This study investigates the length generalization capability of Transformers—specifically, their ability to generalize to arbitrarily long inputs when trained on sequences of bounded length—and the computability of associated generalization bounds. Leveraging formal language theory and computational complexity analysis, and employing C-RASP, a mathematically rigorous abstraction of the Transformer architecture, the work establishes for the first time that C-RASP models with two or more layers admit no computable length generalization bound. In contrast, both the positive fragment of C-RASP and fixed-precision Transformers possess tight, optimal, and computable exponential generalization bounds. These results uncover fundamental limitations inherent in deep Transformer models regarding length generalization while providing an exact characterization of the conditions under which such bounds remain computable.

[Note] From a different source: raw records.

Calculated properties

* α-cristobalite SiO2(101) with 4.9 single silanols per nm², surface O atom (bonded to Si, and to Al of the adsorbate; 0.3 Å below the adsorbate-free surface's top heavy atom) beside the adsorbed product of the step O-AlMe(OiPr)* + O3 → O-Al(OiPr)(CH2-OOOH)* (earlier: AlMe2(OiPr) monomer binds at O-H and loses Me as CH4), coverage 0.61 per nm²: HSE06 ΔSCF on r2SCAN+rVV10 geometries (remark: its lab check passed, but had no case like this; the product may have lower forms) core-level O 1s binding energy (from the vacuum level of the adsorbate-free surface, calibrated to one measured line) 536.89 eV, core-level O 1s binding-energy shift (relative to the substrate's own line) -1.06 eV
* β-Si3N4(0001) with surface densities of 6.0 nm⁻² for NH2 and 6.0 nm⁻² for NH, band of the symmetric Si-Cl stretch of Cl bonded to Si (mixed with the skeletal bend at Si bonded to C, two Cl and N; one mode per cell) at the reacting site after the step N-H* + Si(nPr)Cl3 → N-Si(nPr)Cl2* + HCl, cell covering 1.5 square nanometres: rev-vdW-DF2 (remark: not checked against measurements; the product may have lower forms; less sure, as it couples to atoms that were held) infrared intensity (per cell, field normal to the surface) 6.9 km/mol
* the reaction SiHCl* → SiCl* + H* on W(110): RPBE//rev-vdW-DF2 activation barrier from the adsorbed reactant 0.03 eV
* Si-doped tetragonal HfO2 (P42/nmc) with 6.25% of the cation sites substituted, in-plane lattice fixed to the polar phase's (001) plane at -3% biaxial strain, most stable orientation of this phase, one Hf30Si2O64 special quasirandom structure: DFT (LDA) (remark: not checked against measurements; the tetragonal cell is distorted, and is tetragonal only on average) mean optical permittivity 5.03
* three-step Ni(Me-AMD)2/SiCl4/H2 thermal ALD process for NiSi2 on Si-terminated NiSi2(111), doses: 10 Pa for 2 s then 100 Pa for 10 s then 100 Pa for 10 s, with 5 s purges, Me-amd: N,N'-dimethylacetamidinate: a mean-field microkinetic model on r2SCAN+rVV10//rev-vdW-DF2 (worse than guessing on published processes) (remark: this model missed its lab check; growth from the precursor alone may be false; the precursor already loosens a ligand as it lands; the model has no sink for the precursor's carbon, so any that stays limits growth; saturation is unsure, as dense layers rebuild the surface; no growth of NiSi2, with solid Si3N4 favoured; that may be false, as this functional puts deposition too far uphill) net Ni growth per cycle (100 °C) 0.00 atoms/nm², net Si growth per cycle (100 °C) 0.00 atoms/nm²
* a-InGaZnO4 cooled at a rate of 270 × 10¹² K/s, In atom (bonded to 5 O at 2.03 to 2.20 Å) (the lower in coupling of 2 such), undefected host, quenched structure no. 3: LAK on r2SCAN geometries (remark: such values missed their lab check, which had only other elements; a learned potential made the glass) quadrupole coupling C_Q of ¹¹⁵In -212 MHz
* gaseous IrI, name: iridium monoiodide: PBE0-D3(BJ)//ωB97X-D3(BJ) (remark: not checked against measurements; a ground state's spin is unsure; probably a little low, as the bonds to iodine come out too short) anion vertical detachment energy 2.12 eV
* gaseous WF2Cl2, name: dichlorodifluorotungsten: binary-encounter-Bethe (BEB) theory on Hartree-Fock orbitals with an ωB97M-V threshold (remark: not checked against measurements; Hartree-Fock's electronic state may differ from DFT's) total electron-impact ionization cross section at 10 eV 0.167 Å², total electron-impact ionization cross section at 12 eV 0.442 Å², total electron-impact ionization cross section at 15 eV 1.13 Å², total electron-impact ionization cross section at 20 eV 3.41 Å², total electron-impact ionization cross section at 30 eV 7.16 Å², total electron-impact ionization cross section at 50 eV 10.5 Å²
* non-crystalline In–Ga–Zn oxide with [In]:[Ga]:[Zn] = 4:1:1, O atom (bonded to 2 In and 1 Ga; 3.27 Å from the defect) at an O vacancy holding one H (charge +1; as H on metal; the missing O was bonded to 3 In and 1 Ga; nearest metals In at 2.2 Å, In at 2.3 Å, Zn at 2.8 Å, In at 2.8 Å and Ga at 3.3 Å): DFT-r2SCAN (remark: not checked against measurements; a learned potential made the glass; without the cell's charged background, about 0.2 eV higher per unit of positive charge; with the core hole its sign may differ) initial-state O 1s binding-energy shift (relative to its element's mean in the defect-free film) -0.02 eV, initial-state O 1s binding-energy shift (relative to the same atom without the defect) -0.25 eV
* wurtzite-type ZnO, (0001) film with ε_xx = ε_yy = +1% in the film plane, all dipoles reversed together via the layered hexagonal structure: DFT-PBEsol (remark: not checked against measurements) switching barrier 198.6 meV per formula unit
* gaseous WOS, name: oxosulfidotungsten: binary-encounter-Bethe (BEB) theory on Hartree-Fock orbitals with an ωB97M-V threshold (remark: not checked against measurements; Hartree-Fock's electronic state may differ from DFT's; a ground state's spin is unsure; spin-contaminated) peak total electron-impact ionization cross section 10.0 Å², electron energy at the peak of the ionization cross section 68 eV
* gas-phase EI fragmentation pathway W(CO)2(NH3) + e⁻ → [W(CO)2]⁺ + NH3 + 2e⁻: PBE0-D3(BJ)//ωB97X-D3(BJ) (remark: not checked against measurements; a ground state's spin is unsure) thermochemical threshold energy at 0 K 8.86 eV
* phosphorus on Al sites in the Al3Sc(111) / Ta-terminated WC-type TaN(0001) coincidence interface, lowest-energy site, one solute atom per 0.87 nm², 1:4 surface unit cell match, twist angle 0°, TaN strain -1.6% and -1.6%: DFT-r2SCAN (remark: an idealized interface, with no sites tried inside the TaN) shortest P-Ta distance from the solute 2.61 Å, shortest P-Al distance from the solute 2.81 Å, shortest P-Sc distance from the solute 2.83 Å, shortest P-N distance from the solute 3.52 Å, Voronoi volume of the P solute 17.3 Å³
* SiMe3F adsorbed on Si(100)-(2×1), with one Cl on each dimer atom, coverage 0.85 per nm², intact: r2SCAN+rVV10 (remark: not checked against measurements) adsorption energy (negative if bound) -0.28 eV
* bilayer of α-In2Se3-type Ga2S3 (fourfold side up) on α-In2Se3-type Ga2S3 (fourfold side down) sliding from AbBcA BaCcB to AbBcA CbAaC stacking, site letters run upward through the stack, cations lowercase and anions uppercase: r2SCAN+rVV10 (remark: this method missed its lab check) width of a shear domain wall (Frenkel-Kontorova model) 3.86 nm
* H interstitial in amorphous Ga-Zn-O (Ga:Zn = 1:5), 150-atom model no. 5: HISS (remark: a learned potential made the glass; not checked against measurements) transition level below conduction band (+1/-1, between each charge's most stable site, counting only the hydride at -1) -0.32 eV, transition level below conduction band (+1/-1, between each charge's most stable site) -0.21 eV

Length generalization is a key property of a learning algorithm that enables it to make correct predictions on inputs of any length, given finite training data. To provide such a guarantee, one needs to be able to compute a length generalization bound, beyond which the model is guaranteed to generalize. This paper concerns the open problem of the computability of such generalization bounds for CRASP, a class of languages which is closely linked to transformers. A positive partial result was recently shown by Chen et al. for CRASP with only one layer and, under some restrictions, also with two layers. We provide complete answers to the above open problem. Our main result is the non-existence of computable length generalization bounds for CRASP (already with two layers) and hence for transformers. To complement this, we provide a computable bound for the positive fragment of CRASP, which we show equivalent to fixed-precision transformers. For both positive CRASP and fixed-precision transformers, we show that the length complexity is exponential, and prove optimality of the bounds.